Utility Line Coverage
This was first introduced a few years ago and has recently been picked up by several major companies. The intent of this is to provide coverage for your utility lines that run underground from your home to the street. These can include water lines, sewer lines, drain lines, gas lines, and electrical lines. The neat thing about this endorsement is that it provides coverage for one of the top exclusions in the history of insurance – wear and tear. So, if you have older pipes and they are damaged due to wear, this endorsement could provide coverage. Some of the other exposures covered includes freezing, tree roots, the weight of machines above ground, and animals. It also pays to excavate your yard, repair or replace the damaged piping, and then place the excavated material.
Personal Cyber Protection
While business cyber insurance has been around for a few years, individuals have been left somewhat stranded when it comes to protection for themselves. Everyone knows that cyber risks are on the rise, and your private information is not as private as it once was. Some companies are starting to offer endorsements on the homeowner policy that provides cyber protection. There is an endorsement for identity theft currently available, but it only pays to cover the cost of legal documents and time taken off work, not the cost of lost information. This is where the cyber endorsement really steps in. It is still lacking when compared to the commercial policy but does a good job offering basic coverages such as data recovery, system restoration, reimbursement for cyber extortion, and coverage for forgery or theft.
Ordinance and Law
In case you have a home loss, especially if your home is 10 or more years old, this is a critical coverage to have (and to have a lot of). When you have a loss, such as a fire, where someone from your local authority comes and inspects, if they find that your home is under code, they can require you to replace the damaged portion of your home with material that brings it up to code. However, a regular policy doesn’t provide much, if any coverage for this. Your home provides coverage to replace what was there, not add in different materials. They can even require you to demolish the part of your home that was not damaged and rebuild the entire home up to code. If either of these things happen, you need ordinance and law coverage to step in. Many basic policies provide 10% of your home replacement cost for this, but if you are required to demolish your entire home, you’ll be left with a large out of the pocky expense. I recommend carrying 50% of your home replacement cost to help with this exposure.

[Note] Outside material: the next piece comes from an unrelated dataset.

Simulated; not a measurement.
{"formula": "La3CoGe", "space_group": "P2_1/m", "property": "Bader charges", "method": {"name": "r²SCAN, with Bader's analysis of the density", "program": "our DFT code", "known_error": "In our tests on over 100 crystals, our DFT code's and VASP's mean charges of an element differed by 0.01 e in the median, and by about 0.3 e at most, in perchlorates, where our DFT code's match a calculation with all the electrons."}, "notes": ["Sites are numbered by element in the order of the structure's list, and are given only where an element's atoms differ by 0.05 e or more.", "A Bader charge is not an oxidation state: in a salt it's usually smaller, and in an alloy it also counts how the atoms share the space.", "Our own script averages the atoms' charges, and gives any maximum of the density on a bond between two like atoms of a non-metal or metalloid to those atoms.", "Electrons between the atoms, as in an electride, count as an atom's unless the density has a maximum there.", "The remaining notes are on the crystal's structure and ground state.", "r²SCAN puts the magnetic metals Cr, Fe and Co too low in energy beside many of their compounds, so one that has been made can seem unstable, most of all where that element is among its competing phases."], "values": {"mean_charges_e": {"La": 0.98, "Co": -1.26, "Ge": -1.69}, "charges_of_unlike_sites_e": {"La1": 0.92, "La2": 1.01}, "mean_basin_volumes_Å3": {"La": 26.6, "Co": 21.6, "Ge": 33.6}}, "structure": {"cell": {"a": 5.64, "b": 7.011, "c": 7.15, "beta": 107.31}, "sites": [["La", "2e", 0.1168, 0.25, 0.1251], ["La", "4f", 0.3246, 0.0203, 0.7052], ["Co", "2e", 0.6811, 0.25, -0.0003], ["Ge", "2e", 0.8179, 0.25, 0.6896]], "relaxed_in": "r²SCAN", "starting_structure": "a calculated one from the Alexandria database"}, "ground_state": {"method": "r²SCAN", "program": "our DFT code", "energy_above_hull_meV_per_atom": 105, "magnetic_order": "none"}, "run_times": {"this_property": ["Our DFT code, r²SCAN single point with Bader charges (10 atoms, 336 k-points): 22 s on 16 vCPUs (AMD EPYC)."]}}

Water and Sump Pump Overflow
This is a great coverage, and everyone has some exposure to it, even if your home is on a slab foundation. This was created to provide coverage if water backs up through your drains or sump pump. Even if your sump pump fails, this coverage still applies. People who have basements have the most exposure for this and need to ensure they have this endorsement. Many contractors will say you need around $25,000 to $30,000 in coverage to replace a finished basement. If you’re on a slab, even though you most likely don’t have a sump pump, your drains could back up and cause damage. The only downside to this is that it does not cover damage to a sump pump, but only the resulting damage from it failing.